__ACTIONS TO TAKE__.
#1 According to the page on running conformance tests, for which version of PostgreSQL must cargo pgrx be initialised?
#2 List every command-line flag that is passed to scripts/fetch_conformance_tests.sh in the page on running conformance tests.

Running Conformance Tests

pg_ripple ships four complementary conformance suites that can be run locally or in CI. This page covers how to set up data, run each suite, and interpret results.

Prerequisites

  • A working pg_ripple development environment
  • cargo pgrx installed and initialised for PostgreSQL 18
  • curl or wget for downloading test data
  • Docker (optional) for generating the WatDiv dataset

One-command setup

Download all test data for all three suites at once:

bash scripts/fetch_conformance_tests.sh

Or fetch individual suites:

bash scripts/fetch_conformance_tests.sh --w3c      # W3C SPARQL 1.1 only
bash scripts/fetch_conformance_tests.sh --jena     # Apache Jena only
bash scripts/fetch_conformance_tests.sh --watdiv   # WatDiv only
bash scripts/fetch_conformance_tests.sh --force    # re-download everything

W3C SPARQL 1.1 suite

Data location

tests/w3c/data/ (default) or the directory in W3C_TEST_DIR.

__PROVIDED MATERIAL__.
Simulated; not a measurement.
{"series": "Al(CH3)* → Al* + CH3* on NiAl(110)", "what_changes": "the layer that covers the face", "about": "These values are gathered from the members' own records, and the series may have further members that aren't given here. A pair of members is compared in the methods that have both. The methods disagree on it if two put it in opposite orders, each by more than any stated margin, and it's otherwise too close to tell if one is within that margin. Signs are counted likewise. A percentage is null where the mean size is within the margin. Agreement between methods doesn't show that they're right.", "quantities": [{"quantity": "the top above the reactants, in eV", "methods_and_checks": ["Plane-wave PAW DFT. rev-vdW-DF2 made the structures and vibrations, from starts that learned potentials proposed, and r²SCAN+rVV10, optB88-vdW and RPBE are single points on those structures. optB88-vdW is close kin to rev-vdW-DF2, so their agreement shows little. RPBE has no dispersion, so it binds large fragments too weakly, to the slab and to each other. A star marks what is adsorbed. Energies are electronic, with no zero-point energy unless they say so. PET-MAD ran with D3 dispersion. A covered cell keeps its whole layer, and no barrier to getting through that is counted. Against 15 barriers of small molecules on Ru, Rh, Ir and NiAl, derived from measurements (three are those of functionals that match molecular beams, one of them RPBE), the mean absolute error was 0.41 eV (46% of the mean size) in rev-vdW-DF2, 0.50 (55%) in r²SCAN+rVV10, 0.35 (39%) in optB88-vdW and 0.16 (18%) in RPBE. On average rev-vdW-DF2 put the 7 from the gas 0.56 eV (77%) too low, the 5 splittings on the surface 0.29 eV (31%) too low and the 3 recombinations 0.28 eV (22%) too high. In rev-vdW-DF2, 29 differences between them of over 0.2 eV (0.87 on average) were 58% off, and 86% had the right sign. So rev-vdW-DF2 missed our pass mark (0.2 eV and 25%, with differences under 50% off and 85% right in sign). RPBE met it. Trends between faces are barely tested. No measured case had a halogen, a precursor or a large ligand, or was on Mo or a silicide. That check is of clean faces. Among spectators only two values were checked, water's binding among O on Ru and CO's barrier to burning among O on Rh (with 0.44 of a layer, against the measured 0.5), and the mean absolute error was 0.18 eV (20% of the mean size) in rev-vdW-DF2, 0.33 (37%) in r²SCAN+rVV10, 0.18 (21%) in optB88-vdW and 0.27 (30%) in RPBE. These are too few for a pass."], "members": [{"member": "none", "rev-vdW-DF2": 1.47, "r²SCAN+rVV10": 1.69, "optB88-vdW": 1.47, "RPBE": 1.81}, {"member": "Al*, 12 in the cell, or 12.8 a nm²", "note": "Its own record lists doubts.", "rev-vdW-DF2": 0.65, "r²SCAN+rVV10": 0.69, "optB88-vdW": 0.67, "RPBE": 0.67}], "agreement": {"margin": 0.05, "all methods but RPBE": {"on_each_member's_sign": {"agree": 2, "disagree": 0}, "on_each_pair's_order": {"agree": 1, "disagree": 0}}, "all methods": {"on_each_member's_sign": {"agree": 2, "disagree": 0}, "on_each_pair's_order": {"agree": 1, "disagree": 0}}, "r²SCAN+rVV10 against rev-vdW-DF2": {"on_each_member's_sign": {"agree": 2, "disagree": 0}, "on_each_pair's_order": {"agree": 1, "disagree": 0}, "mean_difference": 0.13, "mean_absolute_difference_as_percent_of_the_mean_size": 12.3, "mean_absolute_difference_in_changes_between_members_as_percent_of_their_mean_size": 22.0}, "optB88-vdW against rev-vdW-DF2": {"on_each_member's_sign": {"agree": 2, "disagree": 0}, "on_each_pair's_order": {"agree": 1, "disagree": 0}, "mean_difference": 0.01, "mean_absolute_difference_as_percent_of_the_mean_size": 0.9, "mean_absolute_difference_in_changes_between_members_as_percent_of_their_mean_size": 2.4}, "RPBE against rev-vdW-DF2": {"on_each_member's_sign": {"agree": 2, "disagree": 0}, "on_each_pair's_order": {"agree": 1, "disagree": 0}, "mean_difference": 0.18, "mean_absolute_difference_as_percent_of_the_mean_size": 17.0, "mean_absolute_difference_in_changes_between_members_as_percent_of_their_mean_size": 39.0}}}]}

__ANSWERS TO THE EXERCISE__.
#1 PostgreSQL 18

#2
--w3c
--jena
--watdiv
--force